Open remarks by Alh. Shuaibu Idris, MNI, FIoD, Chairman IoDCCG:
Huge gap exists between conversations regarding AML/CTF efforts and actual work on the ground. Stakeholders must then enrich talk in action. Corruption is systemic and requires connivance between actors across the public sector and the private sector. TF is enabled by the facility of private financial institutions.
Stronger AML/CTF by financial institutions, particularly banks, can therefore help in making progress against TF/ML. Statutory reports to the regulators such as NFIU are commonly lip service. It is not enough to tick the boxes. A lot must still be done to combat ML/TF and their consequential implications for social, economic, and political stability.
Remarks by Mr. Nerus Ekezie, CEO IoDCCG
AML/CTF engagements have usually been short of participation of core actors in the financial institutions and real estate sector. The Roundtable draws the attention of these stakeholders. DNFBPs have a low level of understanding their AML/CTF obligations, according to the Mutual Evaluation Report for Nigeria (GIABA).
Therefore, this is the need to focus attention on FIs and REs. At the end of the workshop, it is expected that there will be improved coordination between the private sector and regulators and stronger compliance.
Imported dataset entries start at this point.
Crystal & Symmetry & System & experiment & Functional & Remark & Result \\
\hline
HfTa$_{4}$C$_{5}$ & No. 12 & - & - & DFT-PBEsol & - & enthalpy of formation -0.76 eV per atom \\
hexagonal NiSe & - & -1% isotropic strain within the (0001) plane & unstrained NiSe (P63/mmc): volume = 15.51 Å³/atom (diffraction) & PET-OMat-S (machine-learned potential) & - & V/N 15.3 Å^3/atom \\
AlB6N7 & Fmm2 & at 2 GPa & - & PBE+D3(BJ) & - & electron effective mass 0.51 m_0 \\
rock-salt PbSe & - & - & formation enthalpy = -102.9 kJ/mol (298 K) & DFT (LDA) & - & enthalpy of formation -0.53 eV per atom \\
Cd$_{3}$Zn$_{3}$S$_{5}$Se & No. 25 & at 4 gigapascals & - & PET-MAD-S 1.6 (machine-learned potential) & - & V/N 17.9 Å^3/atom \\
TaV$_{2}$WO$_{8}$ & No. 35 & - & - & DFT-PBEsol & not the ground state & net magnetic moment μ 0.23 μB per atom \\
WNb2ReS8 & Pmm2 & -1% biaxial strain in the (001) plane & - & optB88-vdW & - & density of states N(E) averaged over approximately E$_{F}$ ± 0.4 eV 0.272 states/eV per atom \\
hexagonal delafossite CuScO$_{2}$ & - & - & volume = 12.78 Å³/atom (200 K, diffraction) & DFT-PBE & - & V/N 13.0 Å^3/atom \\
MoO$_{3}$ & No. 33 & +0.75% [001]/[010] shear strain & - & RPBE & - & electron effective mass 0.44 m_0 \\
Ga$_{3}$PAs$_{2}$ & No. 119 & - & - & DFT-PBEsol & without LO-TO splitting & maximum zone-center phonon frequency (no LO-TO splitting) 347 cm⁻¹ \\
Li7Mn4RhO12 & C2 & - & - & rSCAN & doubtful: it includes the strain energy of another functional's geometry & enthalpy of formation -2.13 eV per atom \\
Ti4S4Te3Se & - & sheet, +1.2% biaxial strain in its plane & - & DFT (LDA) & - & mean nearest-neighbour distance 2.478 Å; thickness between the outermost atoms 3.154 Å; shortest center-to-vertex distance in the Se coordination polyhedron 2.540 Å; distance from selenium to the furthest atom in its first coordination sphere 2.540 Å \\
HfReS$_{2}$Se$_{2}$ & No. 187 & - & - & MS2 & - & computed energy gap 0.00 eV \\
Ge$_{2}$SSe & No. 31 & +1.6% equibiaxial strain in (010), other strain components zero & - & DFT (LDA) & doubtful & electron effective mass 0.27 m_0 \\
AlB2Sb3 & P-6m2 & - & - & PBEsol+D3(BJ) & - & density of states N(E) averaged over approximately E$_{F}$ ± 0.4 eV 0.329 states/eV per atom \\
Ge3SiO8 & Immm & -2.4% uniaxial strain along [100] & - & PET-OMat-S+D3(BJ) (machine-learned potential) & - & V/N 9.1 Å^3/atom \\
MnFe$_{7}$B$_{4}$ & No. 35 & +2.4% equibiaxial strain in (001), other strain components zero & - & DFT-PBEsol & - & density of states N(E) averaged over approximately E$_{F}$ ± 0.4 eV 0.890 states/eV per atom; degree of spin polarisation around E$_{F}$ -6.84 %; largest local magnetic moment (spin contribution) 1.881 μB; energy difference ΔE with respect to the unstrained lattice 16.66 meV atom⁻¹; half-trace of the in-plane stress tensor (compression negative) 12.55 GPa \\
Ga2AlBP4 & Cm & - & - & DFT-PBEsol & - & V/N 17.8 Å^3/atom \\
HfTaAlC & No. 164 & P$\bar{3}$m1 atomic arrangement with 17% mixed pairs & - & DFT-PBE & - & density of states N(E) averaged over approximately E$_{F}$ ± 0.4 eV 0.317 states/eV per atom \\
AlInPAs & No. 160 & +0.8% isotropic strain within the (11$\bar{2}$0) plane & - & DFT-PBE & - & strain perpendicular to the (11$\bar{2}$0) plane -0.481 % \\
Ti$_{3}$MoSi$_{3}$Ge & No. 6 & - & - & PET-MAD-S 1.6 (machine-learned potential) & - & compression modulus 137 GPa \\
InN & No. 216 & - & band gap = 0.61 eV (zincblende, direct) & DFT-HSE06 & - & computed energy gap 0.36 eV \\
NbMo & No. 65 & +3% equibiaxial strain in (100), other strain components zero & - & PET-OMat-S (machine-learned potential) & - & energy difference ΔE with respect to the unstrained lattice 42.70 meV atom⁻¹; half-trace of the in-plane stress tensor (compression negative) 12.62 GPa \\
Ba$_{2}$Ti$_{2}$Co$_{2}$As$_{4}$O & No. 139 & - & - & DFT-PBE & - & density of states N(E) averaged over approximately E$_{F}$ ± 0.4 eV 0.653 states/eV per atom; degree of spin polarisation around E$_{F}$ 6.60 %; largest local magnetic moment (spin contribution) 0.543 μB \\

FIs and RE industries are the most vulnerable to the ML/TF risks.
Lead paper presentation: Mariano Federici, Senior Managing Director, K2Integity
There is no effective way of combating corruption without private public partnership. PPPs allow for coordination, information sharing, assessment of risks, and sharing operational intelligence to enable investigations by the law enforcement. Resulting from a lack of partnership, a key problem is the level of understanding of the role risks exposure of the private sector and public sector.
Strategic coordination includes the exchange strategic and operational information.Incorporation of the private sector into the efforts against organised crimes has caused progress. Initially, information flow is linearly from the private sector to the public sector. At present, the flow is both ways. Institutionalized engagements with the key players can generate a kind of private sector that will be effective against ML/TF. Leadership and trust is fundamental to PPP.
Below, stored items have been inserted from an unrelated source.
{"compound": "ordered Si0.5Ge0.375Sn0.125", "space_group": "Cm", "system": "[010] axis strained by +2.4%, remaining dimensions unchanged", "method": "r2SCAN", "calculated direct band gap [eV]": 0.368}
{"compound": "ordered In0.75Al0.25N", "space_group": "Cm", "method": "optB88-vdW", "electron effective mass [mₑ]": 0.06}
{"compound": "CsRbO", "space_group": "F-43m", "system": "-1.5% biaxial strain in the (001) plane, other dimensions held", "method": "PBE", "remark": "doubtful", "m_h* (harmonic average over directions) [mₑ]": 2.256}
{"compound": "La2PbHfO6", "space_group": "R-3", "system": "at p = 4 GPa", "method": "PBE", "volumetric change [%]": -4.224}
{"compound": "PtPd2NiGe4", "space_group": "Pm", "method": "PET-OMat-S (machine-learned potential)", "G_VRH [GPa]": 45.93, "modulus of elasticity (Hill average) [GPa]": 123.0}
{"compound": "MgCu2-type ZrV2", "method": "PBEsol", "near-Fermi-level density of states (DOS, window half-width ≈ 0.2 eV) [states/eV per atom]": 1.854, "G_VRH [GPa]": 13.50, "modulus of elasticity (Hill average) [GPa]": 39.33, "elastic stiffness coefficient c11 [GPa]": 175.4, "elastic stiffness coefficient c12 [GPa]": 139.1, "elastic stiffness coefficient c44 [GPa]": 11.04, "expt.": "Young's modulus = 54.5 GPa (resonant ultrasound spectroscopy)"}
{"compound": "AlIn3P4", "space_group": "P-43m", "system": "on the lattice of AlIn3As4", "method": "HSEsol", "calculated bandgap [eV]": 1.02, "expt.": "AlIn3P4 (alloy, P63mc): band gap = 2.05 eV (nanostructure, 300 K, cathodoluminescence)"}
{"compound": "MgZnSi2O6", "space_group": "R3", "method": "MACE-MPA-0 (machine-learned potential)", "E_f [eV atom⁻¹]": -2.57}
{"compound": "AlMo", "space_group": "P4/mmm", "method": "PET-OMat-S (machine-learned potential)", "average volume per atom [Å^3/atom]": 15.3}
{"compound": "Sn2SbTaO6", "space_group": "Pmm2", "method": "PBEsol", "average volume per atom [Å^3/atom]": 15.0}
{"compound": "Li2TaNbO6", "space_group": "R3", "system": "under biaxial strain of +1.6% in the (0001) plane", "method": "LDA", "total energy per atom referenced to zero strain [meV atom⁻¹]": 3.407, "average in-plane stress (tensile positive) [GPa]": 3.712}
{"compound": "Nb4FeS8", "space_group": "F-43m", "method": "PBEsol", "E_f [eV atom⁻¹]": -0.99}
{"compound": "L12 Pt3Ag", "method": "LDA", "average volume per atom [Å^3/atom]": 15.0, "expt.": "volume = 14.83 Å³/atom (diffraction)"}
{"compound": "NbSi3C2Ge2", "space_group": "P3m1", "method": "PBE", "remark": "doubtful: it includes the strain energy of another functional's geometry", "E_f [eV atom⁻¹]": 0.21}
{"compound": "Cd2PCl", "space_group": "R-3m", "method": "PBE", "near-Fermi-level density of states (DOS, window half-width ≈ 0.2 eV) [states/eV per atom]": 0.177, "mean Fermi speed [10⁵ m/s]": 4.878}
{"compound": "Li2ScTa", "space_group": "Pmm2", "method": "PBE", "average volume per atom [Å^3/atom]": 19.2}
{"compound": "ordered Zr0.5Hf0.5O2", "space_group": "P2/c", "method": "r2SCAN", "average volume per atom [Å^3/atom]": 14.2}
{"compound": "Th2Cu", "space_group": "I4/mcm", "method": "MACE-MPA-0 (machine-learned potential)", "bulk modulus B [GPa]": 66}
{"compound": "ilmenite-type ZnSnO3", "space_group": "R-3", "system": "+2% biaxial strain in the (0001) plane", "method": "PBEsol", "strain along the (0001) plane normal [%]": -1.823}
{"compound": "MnFe2CoGe2", "space_group": "P3m1", "method": "PBE", "near-Fermi-level density of states (DOS, window half-width ≈ 0.2 eV) [states/eV per atom]": 0.623, "electron spin polarization in an energy window around E_F [%]": 68.33, "maximum local spin moment [Bohr magnetons]": 3.072}
{"compound": "rock-salt InN", "space_group": "Fm-3m", "method": "LDA", "remark": "doubtful: so small a gap may close between the k-points", "calculated bandgap [eV]": 0.09, "expt.": "InN (phase not stated): band gap = 0.7 eV (approximate, revised value)"}
{"compound": "Ru3Pt", "space_group": "Pmm2", "system": "+1.6% [010] uniaxial strain", "method": "PBEsol", "lattice parameter a [Å]": 2.703, "lattice parameter b [Å]": 4.372, "lattice constant c [Å]": 4.680, "calculated density [g cm⁻³]": 14.96, "mean nearest-neighbor separation [Å]": 2.670, "min. Ru–1NN distance [Å]": 2.663}
{"compound": "SnZnO2", "space_group": "P4mm", "system": "at p = 6 GPa", "method": "r²SCAN+D3(BJ)", "calculated bandgap [eV]": 0.74}
{"compound": "Ca2AuScO4", "space_group": "P4/mmm", "method": "MACE-MPA-0 (machine-learned potential)", "bulk modulus B [GPa]": 103}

One of the challenges is the lack of trust. This can affect the opportunity to work effectively together. The way to go is strategic partnership. Other challenges include the security and protection of information. Parties have to be sure the information they share at intelligence level is protected. Another challenge is the knowledge gap as well as low level of expertise. There has to be capacity building programmes for the partners. Low level of resources is also a challenge. Only about 10% of suspicious reports filed are investigated and this is a global problem. (Experience from our reporting on the FinCEN Files project suggests a weak regulatory institution in the US and low level of investigating SARs).
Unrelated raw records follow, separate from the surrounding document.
Ti3S4 [#176]; DFT-PBEsol; compression modulus 83 GPa
Ti3Ba2O8 [#12]; r2SCAN, harmonic; min ω_opt(Γ) (r2SCAN, < 0 if imaginary) -74 1/cm; r2SCAN frequency of the highest-lying Γ phonon before the LO-TO correction 692 1/cm; lowest wavenumber of the cell-doubling phonons calculated with r2SCAN (negative if imaginary) -93 1/cm; frequency of the most unstable phonon mode from r2SCAN (negative, or 0 if all modes are stable) -93 1/cm; highest frequency in the r²SCAN phonon dispersion 730 1/cm
boron oxide [#60]; HSEsol; magnetic moment per atom 0.0 Bohr magnetons per atom
chalcopyrite-type CuPN2; r2SCAN+rVV10; shear modulus 108 GPa; modulus of elasticity 280 GPa
Sr5Rh2Pd2Ge4H5F [I-4m2]; DFT-PBEsol; shear modulus 36 GPa; modulus of elasticity 89 GPa
Ir2NiO6 [#136]; DFT (LDA); formation energy per atom -1.1 eV atom⁻¹
HfScC2 [#166]; DFT-PBEsol; compression modulus 200 GPa
LaZnAsO [R-3m], temperature: 300; Boltzmann equation in PET-MAD, on a structure that the potential relaxed and DFT didn't; wave-like tunneling fraction of κ_L at 300 K from the Boltzmann transport equation with a machine learning potential 2.14 %; 4ph share of the total scattering rate of heat-carrying phonons at 300 K (phonon BTE with an ML potential) 5.7 %; phonon mean free path at 50% cumulative lattice thermal conductivity at 300 K (BTE, machine-learning potential) 53.5 nm; BTE-calculated a-axis lattice thermal conductivity κ_L at T = 300 K using a machine learning potential (MLP) 7.09 W m⁻¹ K⁻¹; κ_lat along the b axis at 300 K from the phonon Boltzmann equation with a machine-learned potential 7.09 W m⁻¹ K⁻¹; lattice contribution to the c-axis thermal conductivity at 300 K from Boltzmann transport theory with a machine learning potential (MLP) 3.91 W m⁻¹ K⁻¹
L10 HgPt; DFT (r2SCAN); mass density 18.66 g/cm^3; energy relative to competing phases 84 meV atom⁻¹; E_coh 3.07 eV atom⁻¹; density of states at the Fermi level 0.24 per eV per atom
ErLuO4 [#8], temperature: 300; DFT (r2SCAN); largest eigenvalue of κ_lat (r2SCAN, phonon BTE, T = 300 K) 21.06 W m⁻¹ K⁻¹; average lattice thermal conductivity κ_L at 300 K without isotope scattering (Boltzmann transport equation, r2SCAN) 19.56 W m⁻¹ K⁻¹; four-phonon contribution to the total scattering rate of heat-carrying phonons at 300 K (BTE, r2SCAN) 3.0 %; Λ_50 at 300 K (phonon BTE, r2SCAN) 64.0 nm; lattice thermal conductivity along the a axis at 300 K from the Boltzmann transport equation with r2SCAN 20.91 W m⁻¹ K⁻¹; κ_lat,b (300 K, BTE, r2SCAN) 20.32 W m⁻¹ K⁻¹
zirconium(IV) nitride [#227]; hybrid DFT (HSE06); magnetic moment per atom 0.0 Bohr magnetons per atom
Cs3As4P3 [#146]; r2SCAN+rVV10; formation energy per atom -0.4 eV atom⁻¹
BiBa3N6 [#200]; DFT (r2SCAN); √⟨v_F²⟩ 1.20 10⁵ m/s; plasma frequency along the a axis 0.89 eV; plasma frequency for light polarized along b 0.89 eV; plasma frequency along the c axis 0.89 eV
BaCa2 [P-3m1]; r2SCAN, from the Fermi surface; average plasma frequency 2.38 eV
zinc selenide, temperature: 300, grain: 20; hybrid DFT (HSE06); component of the lattice thermal conductivity tensor along c at 300 K (DFT-HSE06, BTE) 19.24 W m⁻¹ K⁻¹; vs experimental value: thermal conductivity = 19 W/(m K) (sphalerite)
Li2Mn5O10 [P-1]; Meep, on r2SCAN+U with the gap of HSE06; WGP ER (λ = 365 nm) 6.6 dB; wire-grid transmission for the passed polarisation at 365 nm 82 %
ilmenite-type zinc metatitanate; hybrid DFT (HSE06); magnetic moment per atom 0.0 Bohr magnetons per atom
magnesium tetrafluoroborate [#164]; DFT (r2SCAN); calculated band gap E_g 9.2 eV
potassium tantalate [#227]; DFT (r2SCAN); formation energy per atom -2.9 eV atom⁻¹; vs experimental value: KTaO3 (perovskite, Pm-3m): formation enthalpy = -1408 kJ/mol (powder, calorimetry)
Li3In2AlTe6 [I-42d], (103) surface; DFT (r2SCAN); surface energy σ 0.4 J/m²
(131)-oriented ZrGeSi surface [#63]; DFT (r2SCAN); surface energy σ 1.4 J/m²
silicon diselenide [#82]; DFT (r2SCAN); magnetic moment per atom 0.0 Bohr magnetons per atom
LaMg2NbN4 [P3121]; DFT (r2SCAN); calculated min. direct gap 3.09 eV
(110)-oriented La3Ge4Si2N11 surface [#100]; DFT (r2SCAN); surface energy σ 1.8 J/m²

PPPs help in enhancing intelligence gathering, level of expertise, compliance, understanding of the expected deliverables. The positive outcomes in countries where this has worked has been self-evident: quality of information shared goes up, trust grows and crime is curbed.
Without will and cooperation, there is no chance against financial crimes.
Crypto: Tremendous progress for the financial system in terms of moving values across the world but it also raises risks of illicit financial flows. There is a need for a consolidated regulatory regime. To regulate in a smart way, it is important to understand the risks and capabilities, involving PPP, to detect illicit activities and demonstrate that crypto space is not a safe haven to hide illicit wealth.
Innovation vs regulation: Innovation taking place at a terrific pace, making it difficult for the government to catch up. This raises the importance of strategic and operational dialogues at PPP level to enable the government to understand what is going on and formulate responses in a way that does not impede progress and thus have a win-win outcome.
About 89 billion USD of African wealth is lost annually to IFFs, undermining the capability to achieve sustainable development, political stability, and peace on the continent.
Professionals in the financial sector through whom proceeds are processed can be both gatekeepers and enablers in ML/TF.
Enabling ML/TF involves actors other than bankers. Predicate offenses happen before the banking process and the regulators should act more effectively on STRs as banks are not investigators.
The judiciary is also critical in the regime.
In AML/CFT, centrality is placed on KYC, which means establishing the identities of customers and sources of their funds. It is a sound way of taking crime out of our system. Effective use of data will determine effectiveness of due diligence.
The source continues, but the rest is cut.